2016-01-26 Thread David Brooks
Hi Ram, Joseph,

That's right, but I will clarify:

(a) a random split can generate a training set that does not contain some
rare class
(b) when LogisticRegression is run over a dataframe where all instances
have the same class label, it throws an ArrayIndexOutOfBoundsException.

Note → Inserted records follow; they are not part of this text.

Formula & Symmetry & System & Functional & Remark & Ionization potential [eV] & experiment \\
\hline
Ce₂NCl₃(110) & Ibam, No. 72 & top layer a half layer of Cl, then Cl, from the bulk band edges & HSE & - & 6.03 & - \\
SrSnO₃(011) & Imma, No. 74 & top layer O, then Sn, from the bulk band edges & HSE & - & 8.55 & SrSnO3 (Pnma): ionisation energy = 7.923 eV (film, 11 nm, in situ UPS) \\
ordered Ba₀.₂₅Sr₀.₇₅TiO₃(101) & P4/mmm, No. 123 & top layer O (out of SrO), then TiO (out of TiO₂), O (out of SrO), TiO (out of TiO₂) and BaO, from the bulk band edges & HSE & - & 7.30 & - \\
In₂Nb₃F₉(001) & C2/m, No. 12 & top layer 2 In, then 5 F, from the bulk band edges & HSE & - & 4.41 & - \\
ordered Mg₀.₅Cd₀.₅Se(100) & P-4m2, No. 115 & top layer MgSe, then CdSe, from the bulk band edges & HSE & - & 6.42 & - \\
Cd2SnGeP4 & I-4 & (101) surface, ending in half a plane of P over Cd, from the bulk band edges & r²SCAN & - & 5.42 & - \\
C₁₂H₁₂Br₂N₂Zn(01-1) & P-1, No. 2 & top layer H (out of CH₃), then CH (out of ZnCH₂), a half layer of C, N, 2 H (out of 3 H) and CH, from the bulk band edges & r2SCAN+rVV10 & - & 6.28 & - \\
Ba₂GdNbO₆ double perovskite(100) & I4/m, No. 87 & top layer O, then O and Ba₂GdNbO₂, from the bulk band edges & r²SCAN & - & 5.89 & - \\
ordered CuTe₀.₅S₁.₅(010) & Cc, No. 9 & top layer CuS, then S, from the bulk band edges & r²SCAN & - & 4.77 & - \\
Ba2UO2(PO4)2 & C2/m & (001) surface, ending in O over O and Ba, from the bulk band edges & r²SCAN & - & 6.71 & - \\
SrAg₂SiSe₂S₂(100) & C2, No. 5 & top layer Ag, then SeS, from the bulk band edges & r²SCAN & - & 4.58 & - \\
KHTeOF₄(001) & P2₁, No. 4 & top layer F, then TeF, from the bulk band edges & HSE & - & 8.34 & - \\
Bi₂Si₂O₇(110) & C2/m, No. 12 & top layer O, then O and Bi, from the bulk band edges & r²SCAN & - & 6.55 & - \\
AgFe₂Mo₃O₁₂(001) & P-1, No. 2 & top layer 2 O, then O and FeO, from the bulk band edges & r2SCAN+U & - & 5.46 & - \\
SrGe₇P₁₂(11-20) & R-3, No. 148 & top layer P, then P and SrGe, from the bulk band edges & HSE & - & 5.32 & - \\
Cr4GeS8 & F-43m & (110) surface, ending in S (out of CrS2) over CrS (out of CrS2) and Cr2GeS4, from the bulk band edges & HSE & - & 6.30 & - \\
Sc2Se2S & C2/m & (131) surface, ending in S over Sc4Se4, from the bulk band edges & HSE & - & 5.73 & - \\
Cs₂KMoF₆(111) & Fm-3m, No. 225 & top layer a half layer of K, then Cs, from the bulk band edges & HSE & - & 3.10 & - \\
Sc₂CrF₈(010) & C2/m, No. 12 & top layer 2 F, then Sc₂CrF₄, from the bulk band edges & HSE & - & 5.75 & - \\
Ag₂MgSiTe₄(001) & I-42m, No. 121 & top layer a half layer of Ag, then 2 Te, from the bulk band edges & HSE & - & 5.11 & - \\
LiTaO₂(10-12) & P6₃/mmc, No. 194 & top layer O, then Ta, from the bulk band edges & r²SCAN & - & 4.49 & - \\
Sr₃AlO₄F(100) & I4/mcm, No. 140 & top layer Sr, then 2 O, from the bulk band edges & HSE & The ionisation energy lies outside the usual range, so it may be wrong; The electron affinity lies outside the usual range, so it may be wrong & 1.96 & - \\
Ag₂GeTe₃(11-1) & Cc, No. 9 & top layer a half layer of Ag, then Ag and Te, from the bulk band edges & r2SCAN+rVV10 & - & 5.33 & - \\
SrGa2(P2O7)2 & P-1 & (112) surface, ending in O over half a plane of O and O, from the bulk band edges & HSE & - & 10.00 & - \\
ordered Mg₀.₂₅Cd₀.₇₅Te(110) & I-42m, No. 121 & top layer MgCdTe₂, then Cd₂Te₂, from the bulk band edges & HSE & - & 5.89 & - \\
ordered ZnSn₀.₅Si₀.₅P₂(110) & I-4, No. 82 & top layer P, then ZnSi, from the bulk band edges & HSE & - & 5.91 & - \\
CaZn₂F₆(10-10) & P-31m, No. 162 & top layer 2 F, then Zn, from the bulk band edges & HSE & - & 9.33 & - \\
CdSO₄(112) & Cmcm, No. 63 & top layer O, then O and O, from the bulk band edges & r²SCAN & - & 8.17 & - \\
Cs3AsSe4 & Pnma & (001) surface, ending in Cs over Se, 2 Se, As and 2 Cs, from the bulk band edges & r2SCAN+rVV10 & - & 5.29 & - \\
Ca₂Rh₃O₈(31-1) & C2/m, No. 12 & top layer 2 O, then Rh, from the bulk band edges & r²SCAN & - & 5.16 & - \\
KAgSe(110) & P4/nmm, No. 129 & top layer a half layer of Ag, then KSe, from the bulk band edges & r2SCAN+rVV10 & - & 4.06 & - \\
RbGd₂CuS₄(001) & Cmcm, No. 63 & top layer RbCuS, then S, from the bulk band edges & r²SCAN & - & 4.05 & - \\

Calculated properties

| Formula | Space group | System | Method | Result | measured |
|---|---|---|---|---|---|
| Mn₁₉Pb₄As₁₀ (manganese lead arsenide) | P-3m1 | - | r2SCAN | density ρ 6.85 g/cc; energy of cohesion 3.33 eV/atom; electronic density of states at the Fermi level N(E_F) 0.40 per eV per atom | - |
| KAg5Te3 | P42/mnm | - | r2SCAN+rVV10 | density ρ 6.95 g/cc; E_hull (compound itself excluded from the hull) 11 meV atom⁻¹; energy of cohesion 3.01 eV/atom | - |
| Sn2WO4 | Pnc2 | - | r2SCAN+rVV10 | density ρ 7.33 g/cc; E_hull (compound itself excluded from the hull) 35 meV atom⁻¹; energy of cohesion 5.56 eV/atom; electronic density of states at the Fermi level N(E_F) 0.11 per eV per atom | - |
| Bi₂FeTe₅ (bismuth iron telluride) | C2/m | - | r2SCAN+rVV10 | density ρ 7.06 g/cc; E_hull (compound itself excluded from the hull) 50 meV atom⁻¹; energy of cohesion 2.97 eV/atom | - |
| ThVN₃ (thorium vanadium nitride) | R3m | - | r2SCAN | density ρ 9.10 g/cc; energy of cohesion 6.44 eV/atom | - |
| TbH₃ (terbium hydride) | Pm-3n | - | r2SCAN | density ρ 7.60 g/cc; E_hull (compound itself excluded from the hull) 62 meV atom⁻¹ | TbH3 (hexagonal, P-3c1): density = 6.81 g/cm³ |
| Nb₅VS₈ (niobium vanadium sulfide) | Pmna | - | r2SCAN | density ρ 5.21 g/cc; E_hull (compound itself excluded from the hull) 34 meV atom⁻¹; energy of cohesion 5.62 eV/atom; electronic density of states at the Fermi level N(E_F) 0.18 per eV per atom | - |
| ordered CuTe₀.₂S₀.₈ | Pc | - | r2SCAN+rVV10 | density ρ 5.26 g/cc; E_hull (compound itself excluded from the hull) 14 meV atom⁻¹; energy of cohesion 3.78 eV/atom; electronic density of states at the Fermi level N(E_F) 0.65 per eV per atom | - |
| Y₂FeS₄ (yttrium iron sulfide) | Cm | - | r2SCAN+rVV10 | density ρ 4.06 g/cc; E_hull (compound itself excluded from the hull) 75 meV atom⁻¹; energy of cohesion 5.51 eV/atom | - |
| BaLaMnF₇ (barium lanthanum manganese fluoride) | P2₁/c | - | r2SCAN+U | density ρ 5.30 g/cc; E_hull (compound itself excluded from the hull) 17 meV atom⁻¹ | - |
| Co₂GeO₅ | Pnma | - | r2SCAN+U | density ρ 5.00 g/cc; E_hull (compound itself excluded from the hull) 130 meV atom⁻¹ | - |
| Sc₂AlN₃ (scandium aluminum nitride) | P-3m1 | - | r2SCAN | density ρ 4.25 g/cc; E_hull (compound itself excluded from the hull) 138 meV atom⁻¹; energy of cohesion 6.19 eV/atom | - |
| NiIr7 | Fm-3m | - | r2SCAN | density ρ 20.95 g/cc; E_hull (compound itself excluded from the hull) 19 meV atom⁻¹; energy of cohesion 6.80 eV/atom; electronic density of states at the Fermi level N(E_F) 0.74 per eV per atom | - |
| NaLiS (sodium lithium sulfide) | P-62m | - | r2SCAN+rVV10 | density ρ 2.02 g/cc; E_hull (compound itself excluded from the hull) 40 meV atom⁻¹; energy of cohesion 3.31 eV/atom | - |
| Rh2GeS5 | C2 | - | r2SCAN+rVV10 | density ρ 4.71 g/cc; energy of cohesion 4.40 eV/atom | - |
| BeHf₂O₄ (beryllium hafnium oxide) | I4/mmm | - | PBEsol | density ρ 10.95 g/cc; E_hull (compound itself excluded from the hull) 638 meV atom⁻¹; electronic density of states at the Fermi level N(E_F) 0.49 per eV per atom | - |
| AgTaS₃ (silver tantalum sulfide) | Cmcm | - | r2SCAN | density ρ 6.87 g/cc; E_hull (compound itself excluded from the hull) 12 meV atom⁻¹; energy of cohesion 4.71 eV/atom; electronic density of states at the Fermi level N(E_F) 0.01 per eV per atom | AgTaS3 (phase not stated): density = 6.82 g/cm³ (orthorhombic, layered) |
| HfAsTe | Immm | - | r2SCAN+rVV10 | density ρ 9.15 g/cc; E_hull (compound itself excluded from the hull) 5 meV atom⁻¹; energy of cohesion 5.01 eV/atom; electronic density of states at the Fermi level N(E_F) 0.12 per eV per atom | - |
| NiSi₂S₅ | Pnma | NM calculation | r2SCAN+rVV10 | density ρ 2.78 g/cc; energy of cohesion 4.37 eV/atom | - |
| Ca3Mg2As2S2 | R3m | - | r2SCAN | density ρ 2.94 g/cc; energy of cohesion 3.92 eV/atom | - |
| Ti₄O₃N₂ | Pmmn | - | r2SCAN | density ρ 4.90 g/cc; E_hull (compound itself excluded from the hull) 19 meV atom⁻¹; energy of cohesion 6.70 eV/atom; electronic density of states at the Fermi level N(E_F) 0.40 per eV per atom | - |
| HfTa₂O₇ (hafnium tantalum oxide) | Cm | - | r2SCAN+rVV10 | density ρ 7.74 g/cc; E_hull (compound itself excluded from the hull) 60 meV atom⁻¹; energy of cohesion 7.62 eV/atom | - |
| Ti₆MnGe (titanium manganese germanide) | R3m | - | r2SCAN | density ρ 5.39 g/cc; E_hull (compound itself excluded from the hull) 120 meV atom⁻¹; energy of cohesion 4.56 eV/atom; electronic density of states at the Fermi level N(E_F) 0.38 per eV per atom | - |
| Cu₂WO₆ (copper tungsten oxide) | P4₂/mnm | - | r2SCAN+U | density ρ 7.33 g/cc; E_hull (compound itself excluded from the hull) 166 meV atom⁻¹ | - |
| Al₃O₄ (aluminum oxide) | C2/m | - | r2SCAN | density ρ 3.31 g/cc; E_hull (compound itself excluded from the hull) 53 meV atom⁻¹; energy of cohesion 6.26 eV/atom; electronic density of states at the Fermi level N(E_F) 0.03 per eV per atom | - |
| Tl₅Si₂ (thallium silicide) | Cmmm | - | r2SCAN | density ρ 9.37 g/cc; E_hull (compound itself excluded from the hull) 36 meV atom⁻¹; energy of cohesion 2.79 eV/atom; electronic density of states at the Fermi level N(E_F) 0.35 per eV per atom | - |
| MgSnN2 | R-3m | - | r2SCAN | density ρ 6.34 g/cc; energy of cohesion 4.07 eV/atom | - |
| Ta₃Te (tantalum telluride) | C2/m | - | r2SCAN | density ρ 12.42 g/cc; E_hull (compound itself excluded from the hull) 61 meV atom⁻¹; energy of cohesion 6.68 eV/atom; electronic density of states at the Fermi level N(E_F) 0.87 per eV per atom | - |
| LiMgP (lithium magnesium phosphide) | P6₃mc | - | r2SCAN | density ρ 1.91 g/cc; E_hull (compound itself excluded from the hull) 102 meV atom⁻¹; energy of cohesion 3.03 eV/atom | - |
| Ti2Ge2O5 | P21 | - | r2SCAN+U | density ρ 4.66 g/cc; E_hull (compound itself excluded from the hull) 78 meV atom⁻¹; electronic density of states at the Fermi level N(E_F) 0.04 per eV per atom | - |
| TiMoO₄F₂ | P1 | - | r2SCAN+rVV10 | density ρ 4.03 g/cc; E_hull (compound itself excluded from the hull) 25 meV atom⁻¹; energy of cohesion 5.83 eV/atom | - |
| CrMnAsF | Pmmn | - | r2SCAN+rVV10 | density ρ 5.56 g/cc; electronic density of states at the Fermi level N(E_F) 0.07 per eV per atom | - |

When (a) occurs, (b) is the consequence.  The rare class is missing from
the training set, so you would not expect OneVsRest to train a binary
classifier on it; however, because OneVsRest trains binary classifiers on
all class labels in the range (0 to numClasses), it *will* train a binary
classifier on the missing class, which leads to the exception from (b).

A concrete example:

   - class labels 0, 1, 2, 3 are present in dataset (*numClasses* = 4);
   - 0, 2, 3 are in the training set after random split (no *1*);
   - The range (0 to 4) is used to train binary classifiers on each of 0,
   *1*, 2, 3
   - As soon as the classifier is trained on *1*, the exception is thrown

I'd suggest:

   1. In LogisticRegression, where numClasses == 1, thrown a more
   meaningful validation exception (avoiding the more cryptic
   ArrayIndexOutOfBoundsException)
   2. Only run OneVsRest for class labels that appear in the dataframe,
   rather than all labels in the Range(0, numClasses).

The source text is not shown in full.